Tonka, a young retriever mix, and Mabelle, a 5- to 7-year old retriever-collie mix, are the latest in a line of rescued dogs and cats whose futures have been brightened by Anne Arundel's Pet-of-the-Week program. Since the animals began appearing on the county's Web site and on its cable access Channel 98 last spring, about 90 percent have found homes.
In the first week the featured animals appeared on www.aa county.org, their photos received 235 Web hits. Now, almost 1,000 people a week visit the pet adoption section of the site.

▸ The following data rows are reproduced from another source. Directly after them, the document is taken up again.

1. YIrGe2 (space group Immm), holes: r²SCAN+SOC (remark: The undoped crystal's own electrons and holes change the coefficient by 10 μV/K or more up to 10²¹ per cm³ at 300 K, up to 10²¹ at 600 K and up to 10²¹ at 900 K, and the second set's often at heavier doping and lower temperature too. Those values, of which some even have their sign reversed, hang on the overlap, and on giving electrons and holes the same relaxation time. HSE06 gives these bands no gap) thermoelectric power (TEP) at 600 K with doping of 1e+18 per cubic centimetre -10 μV K⁻¹, thermoelectric power (TEP) at 600 K with doping of 1e+19 per cubic centimetre -10 μV K⁻¹, thermoelectric power (TEP) at 600 K with doping of 1e+20 per cubic centimetre -10 μV K⁻¹, thermoelectric power (TEP) at 600 K with doping of 1e+21 per cubic centimetre -11 μV K⁻¹
2. LuBiO4 (space group C2/c), 600 K: DFT (r2SCAN) size of cubic forces relative to harmonic forces in per cent for classical thermal motion 22, percentage contribution of four-phonon processes to the scattering of heat-carrying phonons 13, percentage contribution of tunneling to thermal conductivity 24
Mg5NaNi2O8 in C2/m, monoclinic was studied in r²SCAN+U, where its cell volume per atom equals 9 Å3/atom.

Within r²SCAN+U+rVV10, CuFeRh2O5 in P63/mmc (remark: the magnetic order is undecided) is found to have a maximum local moment m_max of 3.66 Bohr magnetons and a saturation magnetisation μ_0M_s of 0.00 T.

Within r²SCAN, a (001) slab of titanium dioxide (TiO2) in P42/n, tetragonal is found to have a surface energy γ of 0.8 J m⁻². Experimentally, TiO2 (rutile, P42/mnm) has a mean surface energy of 2.2 J/m² (anhydrous surface).

Within r²SCAN, CaNb4Pd2 in P-1 is found to have a magnetic moment per atom of 0.0 μB per atom.

Lu2Zn2O5 in Pc was studied in r²SCAN, where its ρ equals 7.97 g/cm³, its formation energy with respect to competing phases equals 100 meV/atom and its atomization energy per atom equals 5.64 eV per atom.

Within r²SCAN, BaCu2O3 in I41/amd, tetragonal is found to have a formation energy of -1.5 eV per atom.

CuO4Y2 in I4/mmm, tetragonal was studied in r²SCAN, where its computed E_g (direct) equals 1.09 eV.

Within r²SCAN, filled skutterudite Fe4LaSb12 is found to have a shear modulus of 63 GPa and a Young's modulus of 147 GPa. In the lab, it shows a shear modulus of 57 GPa (skutterudite, 298 K, 99% dense) and a Young's modulus of 141 GPa (ultrasound and nanoindentation).

NbO6V2 in C2/m, monoclinic was studied in r²SCAN+U, where its cell volume per atom equals 12 Å3/atom.

SnMo2O5 in Cc was studied in r²SCAN+rVV10, where its magnetic moment per atom equals 0.0 μB per atom.

Within r²SCAN+DMFT at 600 K with a fixed double counting, AuCu2Ni2Pd3 in P4mm, tetragonal is found to have a percentage of magnetic-ion-derived states at the poorer edge of the DMFT gap E_g, reported as 0 if E_g is zero or set by a wide band of 0.00 %.

FeO10SbSc4 in Pm, monoclinic was studied in r²SCAN+U, where its ρ equals 4.70 g/cm³ and its formation energy with respect to competing phases equals 78 meV/atom.

Within r²SCAN, AlSeF7 in Cc is found to have a bulk modulus B_0 of 15 GPa.

Within r²SCAN+U, Fe22O40Zn7 in P1, triclinic is found to have a magnetic moment per atom of 1.0 μB per atom.

B5C2 in Aea2, orthorhombic was studied in r²SCAN, where its magnetic moment per atom equals 0.0 μB per atom.

B2 CoTi (without spin polarization) was studied in r²SCAN, where its bulk modulus B_0 equals 195 GPa. Experiment gives CoTi (Pm-3m) a bulk modulus of 154 GPa.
Calculated properties

When Au1 Br6 Pu1 in C2/m is calculated with r²SCAN+rVV10, the ΔHf is -1.00 eV atom⁻¹.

Thus, Pig Pen, Bogy, Porterhouse, Moose and more than 50 others have found new homes over the past 10 months. Tonka, rescued from Fort Meade, and Mabelle, rescued from Gambrills, are awaiting their calls, along with a cat named Princess who is left over from the previous week.
County Executive Janet S. Owens suggested the enhanced Pet-of-the-Week program after a visit to the animal shelter in Millersville last year. Her mixed-breed dog, Karma, came from a shelter, and she said the sight of so many animals who might never find homes broke her heart.
"I would go up to the shelter and see all those beautiful animals," Owens said. "And it was just sad."
Owens had been pushing for the county to do more with its Web site, and it occurred to her that featuring a cute pet on the front page might be an easy way to do some good.
"It was one of those obvious things that, for whatever reason, nobody was doing," she said. "It turned out to be one of those wonderful little serendipitous things."
Other counties in the Baltimore area spotlight rescued animals on their Web sites and government channels but none as prominently as Anne Arundel, where photos of Owens and the pet of the week are the two leading visual elements on the county Web page.